University of Guam Wins Grant for CHamoru

The University of Guam will begin work to formally document and create a repository for the CHamoru language through a grant awarded to the College of Liberal Arts & Social Sciences, according to the university. The Documenting Endangered Languages grant is the first-ever National Science Foundation grant awarded to the liberal arts college and will fund a project titled “Developing CHamoru Language Infrastructure: Goggue Yan Chachalani Mo’na I Fino’-ta (Embrace and Make a Way Forward for Our Language).”

“This is a major step toward documenting key grammatical features of the CHamoru language in a formal way,” said Robert A. Underwood, co-principal investigator of the project and president emeritus of the University of Guam.

The grant will provide $275,000 toward the project, which seeks to provide an in-depth understanding of the underpinnings of the CHamoru language as spoken by remaining first-language CHamoru speakers and to develop a CHamoru cadre of language documenters drawn from university students and language educators in Guam.

The project will select 10 individuals for whom CHamoru is their first language and who are acknowledged experts in the language.
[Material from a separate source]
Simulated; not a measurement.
{"formula": "Sc3Al", "space_group": "Immm", "property": "optical response and colour of a metal", "method": {"name": "r²SCAN", "program": "dft", "known_error": "In our tests on 21 metals, its reflectance near 633 nm missed the measured one by 4 percentage points in the median, but by 19 to 28 in copper, TiN and AuAl₂, and in an earlier test by 38 in VN."}, "notes": ["The spectrum is that of independent particles, without local fields or spin–orbit coupling. The free electrons' damping isn't calculated, but taken as 0.1 eV. The transitions between bands are smeared by 0.1 eV, and their lifetimes, which would smooth peaks and dips, are left out.", "A reflectance is a flat surface's at normal incidence, and the colour is that of its mirror reflection in daylight. They and ε are means over polarisations. The film is free-standing and has that mean ε, and the sunlight is AM1.5G. The sphere is far smaller than the wavelength, and a value for a range is a mean over photon energy.", "The lowest plasmon is taken as the first energy at which ε₁ rises through zero with an ε₂ under 2, or under 5 if that zero is sharp. The strongest peak of energy loss can lie far higher. Over 8 eV ε₁ often grazes zero, so the plasmon can be many eV wide, and another zero could have counted. Its energy hasn't been tested against measurement."], "caution": "The crystal's structure or ground state is in some doubt; see the notes after the results.", "structure": {"cell": {"a": 3.532, "b": 4.847, "c": 10.302}, "sites": [["Sc", "2a", 0, 0, 0], ["Sc", "4j", 0.5, 0, 0.2763], ["Al", "2c", 0.5, 0.5, 0]], "relaxed_in": "r²SCAN", "starting_structure": "a calculated one from the Alexandria database"}, "values": {"unscreened_plasma_energy_of_free_electrons_eV": 3.21, "least_unscreened_plasma_energy_over_polarisations_eV": 3.01, "polarisation_of_plasmon_and_onset": "none, as they are those of the mean ε", "lowest_plasmon_eV": 13.54, "interband_onset_eV": null, "reflectance_percent": {"450 nm": 50, "550 nm": 57, "633 nm": 53, "650 nm": 52}, "permittivity_at_633_nm": {"ε1": 1.9, "ε2": 21}, "interband_ε2": {"0.5 eV": 45, "0.75 eV": 35, "1 eV": 30, "1.25 eV": 22, "1.5 eV": 20, "2 eV": 21, "3 eV": 11, "5 eV": 5.3}, "colour_CIELAB": {"L*": 80, "a*": -5, "b*": 5, "C*": 7}, "sunlight_absorbed_by_an_opaque_piece_percent": 45, "daylight_through_a_10_nm_film_percent": 23, "width_of_hyperbolic_range_eV": 0.0, "absorption_of_a_small_sphere_in_water_um2_per_um3": {"400 to 700 nm": 18, "700 to 1350 nm": 6.0}, "mean_interband_ε2_from_800_to_2500_nm": 30}, "ground_state": {"method": "r²SCAN", "program": "dft", "energy_above_hull_meV_per_atom": 48, "magnetic_order": "none"}, "notes_on_the_results": {"notes": ["The free electrons' plasma energy is 3.21 eV (3.3 along a, 3.3 along b and 3.0 along c). The mean ε₁ first rises through zero at 0.84 eV, but with an ε₂ of 35 that is too damped to count as a plasmon. The lowest zero that is sharp, or has little loss, is the plasmon at 13.54 eV. By axis, the lowest plasmons are: none under 8 eV (a zero at 0.63 eV is too damped) along a, 5.57 eV (a zero at 0.50 eV is too damped) along b and none under 8 eV (a zero at 1.30 eV is too damped) along c.", "Up to 8 eV, the mean ε₂ of the transitions between bands has local peaks of 45 at 0.5 eV and 7.7 at 5.8 eV. It is already over 1 at 0.3 eV, the lowest energy that is looked at, so no onset is given. A clear window, in which it stays under 1 just above the plasmon, is looked for only where the plasmon lies under 5 eV.", "At 633 nm, by axis, ε is −0.27 + 22i along a, 5.3 + 24i along b and 0.50 + 17i along c. Depending on the polarisation, it reflects 55% along a, 53% along b and 50% along c, a contrast of 5 points.", "The absorption of a small sphere of it in water has no strong, clear peak between 0.5 and 5 eV, but rises to 82 μm² per μm³ by 5 eV. The sphere's plasmon needs ε₁ near −3.5 and a small ε₂.", "From 0.50 eV to 1.12 eV, ε₁ is negative for one polarisation and positive for another, and that is the widest of several such stretches. But to count as hyperbolic it has to be larger in size than ε₂ in both, and no such range is 0.05 eV wide. Within that stretch it comes nearest at 0.77 eV, where ε is 12 + 29i along a, −3.1 + 44i along b and −15 + 36i along c.", "The remaining notes are on the crystal's structure and ground state.", "The crystal lies 48 meV per atom above another structure of this formula, one from the Materials Project in space group P6_3/mmc."]}, "run_times": {"this_property": ["r²SCAN single point with independent-particle optics (4 atoms, 648 k-points, 324-point k-mesh for the optics, 60 bands, k·p interpolation between the k-points): 62 s on 4 vCPUs (Intel Xeon)."]}}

Over the course of three years, these individuals will identify traditional terms and cultural practices related to five specific cultural areas. They will also be asked to produce speech samples to be archived.

The grant will build a local repository at the Micronesian Area Research Center as well as formal linguistic tagging and archiving at the University of Hawaii. The Kumision i Fino’ CHamoru will be a primary partner, maintaining a working repository on the CHamoru language as part of its sponsorship of a Language Revitalization Center.

“This project will simultaneously generate new information and collect existing data in a way that is useful for linguists, the CHamoru community, and academics studying endangered languages,” said David Ruskin, an assistant professor of linguistics at the university and co-principal investigator of the project. “The project will create an audio and video snapshot of how people actually speak and use the CHamoru language today, preserving that knowledge for future generations.”

The documentation from the project will be accessible to the community through an archive created at the Micronesian Area Research Center at the University of Guam as well as through a YouTube channel, podcast, and social media.

CHamoru is spoken by about 58,000 people and is the native and spoken language of the Chamorro people, who are the indigenous people of Guam and the Northern Mariana Islands, both US territories.